**WHAT IS REQUIRED:** When you return the data, keep each character exactly as it appears.

**GIVEN MATERIAL:**
-=-=-=-=-

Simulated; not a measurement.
{"formula": "ZrMnRh4Zn2", "space_group": "P4/mmm", "property": "electric field gradients and quadrupole couplings", "method": {"name": "r²SCAN", "program": "dft", "known_error": "In our tests on 74 crystals, none a known magnet or with a U, 83 quadrupole couplings lay typically 10% from the measured ones, but small ones can be far off, and in four salts with nearly degenerate d orbitals Fe's Mössbauer splittings were mostly 1.6 to 3 times too large."}, "notes": ["The gradients are for atoms at rest. Vzz is the tensor's principal value of largest size. A coupling is the size of eQVzz/h, for the isotope's tabulated quadrupole moment Q (Stone, IAEA, INDC(NDS)-0833, 2021). A site's number counts its element's sites in the structure's order.", "The remaining notes are on the crystal's structure and ground state.", "r²SCAN can give a metal moments that are too large, or that the real one lacks, and can choose the wrong order."], "caution": "Some of these results are doubtful; see the notes after them.", "values": {"sites": {"Zr": {"Vzz_1e21_V_per_m2": -0.16, "asymmetry": 0.04, "isotope": "91Zr", "quadrupole_coupling_size_MHz": 0.688, "highest_NQR_line_MHz": 0.206}, "Mn": {"Vzz_1e21_V_per_m2": -0.49, "asymmetry": 0.88, "Vzz_axis": "at right angles to c", "isotope": "55Mn", "quadrupole_coupling_size_MHz": 3.9, "highest_NQR_line_MHz": 1.05}, "Rh": {"Vzz_1e21_V_per_m2": -2.3, "asymmetry": 0.58}, "Zn1": {"Vzz_1e21_V_per_m2": 0.14, "asymmetry": 0.27, "isotope": "67Zn", "quadrupole_coupling_size_MHz": 0.411, "highest_NQR_line_MHz": 0.121}, "Zn2": {"Vzz_1e21_V_per_m2": 0.06, "asymmetry": 0.88, "isotope": "67Zn", "quadrupole_coupling_size_MHz": 0.168, "highest_NQR_line_MHz": 0.045}}}, "structure": {"cell": {"a": 4.333, "c": 6.15}, "sites": [["Zr", "1a", 0, 0, 0], ["Mn", "1d", 0.5, 0.5, 0.5], ["Rh", "4i", 0, 0.5, 0.2606], ["Zn", "1b", 0, 0, 0.5], ["Zn", "1c", 0.5, 0.5, 0]], "relaxed_in": "r²SCAN", "starting_structure": "a calculated one from the Open Quantum Materials Database"}, "ground_state": {"method": "r²SCAN", "program": "dft", "energy_above_hull_meV_per_atom": 0, "magnetic_order": "antiferromagnetic"}, "notes_on_the_results": {"notes": ["By Löwdin's projections, Mn's d orbitals hold 5.48 electrons, and dxy + dx²−y² − (dxz + dyz)/2 − dz² is −0.01, with z along the axis of Vzz. These counts move charge from anions to cations, so they compare only between sites with like neighbours, and to about 0.03 electron. A positive imbalance makes Vzz more positive, but uneven p orbitals, which aren't counted, often outweigh it.", "At Zr, Rh, Zn1 and Zn2, a coarser mesh of k-points may change the gradient by up to a quarter, or by 0.04 × 10²¹ V/m² where it is small.", "The gradients are those of the magnetic state, whose order, uneven filling of the orbitals or slight distortion can give a site a gradient or an asymmetry that the structure's symmetry forbids. Where it makes a site's atoms differ, the largest is given. Vzz runs from −2.30 to −1.93 at Rh. An NQR line leaves out the hyperfine field of that order, which would split it.", "Where the asymmetry is near 1, Vzz's sign and axis say little."]}, "run_times": {"this_property": ["r²SCAN single point with electric field gradients, 2 runs (16 atoms, spin-polarised): 28 s (384 k-points) and 35 s (864 k-points) on 16 vCPUs (AMD EPYC).", "r²SCAN single point (16 atoms, 384 k-points, spin-polarised): 30 s on 16 vCPUs (AMD EPYC).", "Together these used 25 vCPU-minutes."]}}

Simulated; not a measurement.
{"formula": "FeAs2O4", "space_group": "P4_2/mbc", "property": "effective masses", "method": {"name": "r²SCAN+U without spin–orbit coupling or phonons, as the bare bands' conductivity masses, averaged over each edge's carriers at 300 K", "program": "The DFT code and BoltzTraP2 26.3.1"}, "notes": ["A carrier's mass is the harmonic mean over directions.", "The distance to the next band is the least at one k-point, among the states within 0.1 eV of the edge.", "The moments are held in their order, which a real crystal may have lost at 300 K. Another order, even of nearly the same energy, can halve or double a heavy mass.", "Values are capped at 50 mₑ. A heavier mass is only rough, and the interpolation's noise can make it far too light.", "These masses can depend strongly on the U, and with the same U two codes differed by a quarter in one of our tests. Real carriers in such a crystal may hop as small polarons, which are left out.", "The remaining notes are on the crystal's structure and ground state.", "In our tests on oxides, the gap in r²SCAN with a U missed measured ones by 0.5 eV on average, and was about as often too wide as too narrow.", "r²SCAN+U can choose the wrong magnetic order, or give one to a crystal that really has none."], "caution": "Some of these results are doubtful; see the notes after them.", "values": {"electron_mass_mₑ": 1.0, "electron_masses_by_direction_mₑ": {"in the ab plane": 1.2, "along c": 0.86}, "electron_density_of_states_mass_mₑ": 1.0, "effective_density_of_conduction_states_at_300_K_per_cm3": 2.6e+19, "conduction_bottom_at": "Γ", "distance_to_the_next_conduction_band_of_its_spin_eV": 0.16, "hole_mass_mₑ": 44, "hole_masses_by_direction_mₑ": {"in the ab plane": "over 50", "along c": 32}, "hole_density_of_states_mass_mₑ": 23, "effective_density_of_valence_states_at_300_K_per_cm3": 2.7e+21, "valence_top_at": "Γ", "distance_to_the_next_valence_band_of_its_spin_eV": 0.0}, "structure": {"cell": {"a": 8.525, "c": 5.625}, "sites": [["Fe", "4d", 0, 0.5, 0.25], ["As", "8h", 0.1735, 0.1888, 0], ["O", "8g", 0.1845, 0.6845, 0.25], ["O", "8h", 0.1407, 0.3899, 0]], "relaxed_in": "r²SCAN+U (U = 2.5 eV on Fe)", "starting_structure": "a calculated one from the Alexandria database"}, "ground_state": {"method": "r²SCAN+U", "program": "dft", "energy_above_hull_meV_per_atom": 0, "magnetic_order": "antiferromagnetic"}, "notes_on_the_results": {"notes": ["Holes, whose edge lies at Γ: 54 mₑ in the ab plane and 32.4 along c, with a harmonic mean of 44.2. Their density-of-states mass, with all bands and valleys, is 22.7 mₑ. Two bands of one spin meet at the edge, to within 5 meV."], "on_the_method": {"known_error": "We have no test on magnets or on bands as narrow as its holes', whose masses depend strongly on the functional and the U, and whose real carriers often hop as small polarons."}}, "run_times": {"this_property": ["r²SCAN+U single point with band energies, 5 runs (28 atoms, 90 k-points, spin-polarised): from 34 s (bands at 58 k-points) to 4.1 min (bands at 320 k-points) on 16 vCPUs, summing to 9.5 min.", "BoltzTraP2, band interpolation and Boltzmann transport (28 atoms, 12 bands, 123 irreducible k-points): 4 s on 4 vCPUs (AMD EPYC).", "Together these used 2.5 vCPU-hours."]}}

-=-=-=-=-

**RESPONSE BELOW:**
Simulated; not a measurement.
{"formula": "ZrMnRh4Zn2", "space_group": "P4/mmm", "property": "electric field gradients and quadrupole couplings", "method": {"name": "r²SCAN", "program": "dft", "known_error": "In our tests on 74 crystals, none a known magnet or with a U, 83 quadrupole couplings lay typically 10% from the measured ones, but small ones can be far off, and in four salts with nearly degenerate d orbitals Fe's Mössbauer splittings were mostly 1.6 to 3 times too large."}, "notes": ["The gradients are for atoms at rest. Vzz is the tensor's principal value of largest size. A coupling is the size of eQVzz/h, for the isotope's tabulated quadrupole moment Q (Stone, IAEA, INDC(NDS)-0833, 2021). A site's number counts its element's sites in the structure's order.", "The remaining notes are on the crystal's structure and ground state.", "r²SCAN can give a metal moments that are too large, or that the real one lacks, and can choose the wrong order."], "caution": "Some of these results are doubtful; see the notes after them.", "values": {"sites": {"Zr": {"Vzz_1e21_V_per_m2": -0.16, "asymmetry": 0.04, "isotope": "91Zr", "quadrupole_coupling_size_MHz": 0.688, "highest_NQR_line_MHz": 0.206}, "Mn": {"Vzz_1e21_V_per_m2": -0.49, "asymmetry": 0.88, "Vzz_axis": "at right angles to c", "isotope": "55Mn", "quadrupole_coupling_size_MHz": 3.9, "highest_NQR_line_MHz": 1.05}, "Rh": {"Vzz_1e21_V_per_m2": -2.3, "asymmetry": 0.58}, "Zn1": {"Vzz_1e21_V_per_m2": 0.14, "asymmetry": 0.27, "isotope": "67Zn", "quadrupole_coupling_size_MHz": 0.411, "highest_NQR_line_MHz": 0.121}, "Zn2": {"Vzz_1e21_V_per_m2": 0.06, "asymmetry": 0.88, "isotope": "67Zn", "quadrupole_coupling_size_MHz": 0.168, "highest_NQR_line_MHz": 0.045}}}, "structure": {"cell": {"a": 4.333, "c": 6.15}, "sites": [["Zr", "1a", 0, 0, 0], ["Mn", "1d", 0.5, 0.5, 0.5], ["Rh", "4i", 0, 0.5, 0.2606], ["Zn", "1b", 0, 0, 0.5], ["Zn", "1c", 0.5, 0.5, 0]], "relaxed_in": "r²SCAN", "starting_structure": "a calculated one from the Open Quantum Materials Database"}, "ground_state": {"method": "r²SCAN", "program": "dft", "energy_above_hull_meV_per_atom": 0, "magnetic_order": "antiferromagnetic"}, "notes_on_the_results": {"notes": ["By Löwdin's projections, Mn's d orbitals hold 5.48 electrons, and dxy + dx²−y² − (dxz + dyz)/2 − dz² is −0.01, with z along the axis of Vzz. These counts move charge from anions to cations, so they compare only between sites with like neighbours, and to about 0.03 electron. A positive imbalance makes Vzz more positive, but uneven p orbitals, which aren't counted, often outweigh it.", "At Zr, Rh, Zn1 and Zn2, a coarser mesh of k-points may change the gradient by up to a quarter, or by 0.04 × 10²¹ V/m² where it is small.", "The gradients are those of the magnetic state, whose order, uneven filling of the orbitals or slight distortion can give a site a gradient or an asymmetry that the structure's symmetry forbids. Where it makes a site's atoms differ, the largest is given. Vzz runs from −2.30 to −1.93 at Rh. An NQR line leaves out the hyperfine field of that order, which would split it.", "Where the asymmetry is near 1, Vzz's sign and axis say little."]}, "run_times": {"this_property": ["r²SCAN single point with electric field gradients, 2 runs (16 atoms, spin-polarised): 28 s (384 k-points) and 35 s (864 k-points) on 16 vCPUs (AMD EPYC).", "r²SCAN single point (16 atoms, 384 k-points, spin-polarised): 30 s on 16 vCPUs (AMD EPYC).", "Together these used 25 vCPU-minutes."]}}

Simulated; not a measurement.
{"formula": "FeAs2O4", "space_group": "P4_2/mbc", "property": "effective masses", "method": {"name": "r²SCAN+U without spin–orbit coupling or phonons, as the bare bands' conductivity masses, averaged over each edge's carriers at 300 K", "program": "The DFT code and BoltzTraP2 26.3.1"}, "notes": ["A carrier's mass is the harmonic mean over directions.", "The distance to the next band is the least at one k-point, among the states within 0.1 eV of the edge.", "The moments are held in their order, which a real crystal may have lost at 300 K. Another order, even of nearly the same energy, can halve or double a heavy mass.", "Values are capped at 50 mₑ. A heavier mass is only rough, and the interpolation's noise can make it far too light.", "These masses can depend strongly on the U, and with the same U two codes differed by a quarter in one of our tests. Real carriers in such a crystal may hop as small polarons, which are left out.", "The remaining notes are on the crystal's structure and ground state.", "In our tests on oxides, the gap in r²SCAN with a U missed measured ones by 0.5 eV on average, and was about as often too wide as too narrow.", "r²SCAN+U can choose the wrong magnetic order, or give one to a crystal that really has none."], "caution": "Some of these results are doubtful; see the notes after them.", "values": {"electron_mass_mₑ": 1.0, "electron_masses_by_direction_mₑ": {"in the ab plane": 1.2, "along c": 0.86}, "electron_density_of_states_mass_mₑ": 1.0, "effective_density_of_conduction_states_at_300_K_per_cm3": 2.6e+19, "conduction_bottom_at": "Γ", "distance_to_the_next_conduction_band_of_its_spin_eV": 0.16, "hole_mass_mₑ": 44, "hole_masses_by_direction_mₑ": {"in the ab plane": "over 50", "along c": 32}, "hole_density_of_states_mass_mₑ": 23, "effective_density_of_valence_states_at_300_K_per_cm3": 2.7e+21, "valence_top_at": "Γ", "distance_to_the_next_valence_band_of_its_spin_eV": 0.0}, "structure": {"cell": {"a": 8.525, "c": 5.625}, "sites": [["Fe", "4d", 0, 0.5, 0.25], ["As", "8h", 0.1735, 0.1888, 0], ["O", "8g", 0.1845, 0.6845, 0.25], ["O", "8h", 0.1407, 0.3899, 0]], "relaxed_in": "r²SCAN+U (U = 2.5 eV on Fe)", "starting_structure": "a calculated one from the Alexandria database"}, "ground_state": {"method": "r²SCAN+U", "program": "dft", "energy_above_hull_meV_per_atom": 0, "magnetic_order": "antiferromagnetic"}, "notes_on_the_results": {"notes": ["Holes, whose edge lies at Γ: 54 mₑ in the ab plane and 32.4 along c, with a harmonic mean of 44.2. Their density-of-states mass, with all bands and valleys, is 22.7 mₑ. Two bands of one spin meet at the edge, to within 5 meV."], "on_the_method": {"known_error": "We have no test on magnets or on bands as narrow as its holes', whose masses depend strongly on the functional and the U, and whose real carriers often hop as small polarons."}}, "run_times": {"this_property": ["r²SCAN+U single point with band energies, 5 runs (28 atoms, 90 k-points, spin-polarised): from 34 s (bands at 58 k-points) to 4.1 min (bands at 320 k-points) on 16 vCPUs, summing to 9.5 min.", "BoltzTraP2, band interpolation and Boltzmann transport (28 atoms, 12 bands, 123 irreducible k-points): 4 s on 4 vCPUs (AMD EPYC).", "Together these used 2.5 vCPU-hours."]}}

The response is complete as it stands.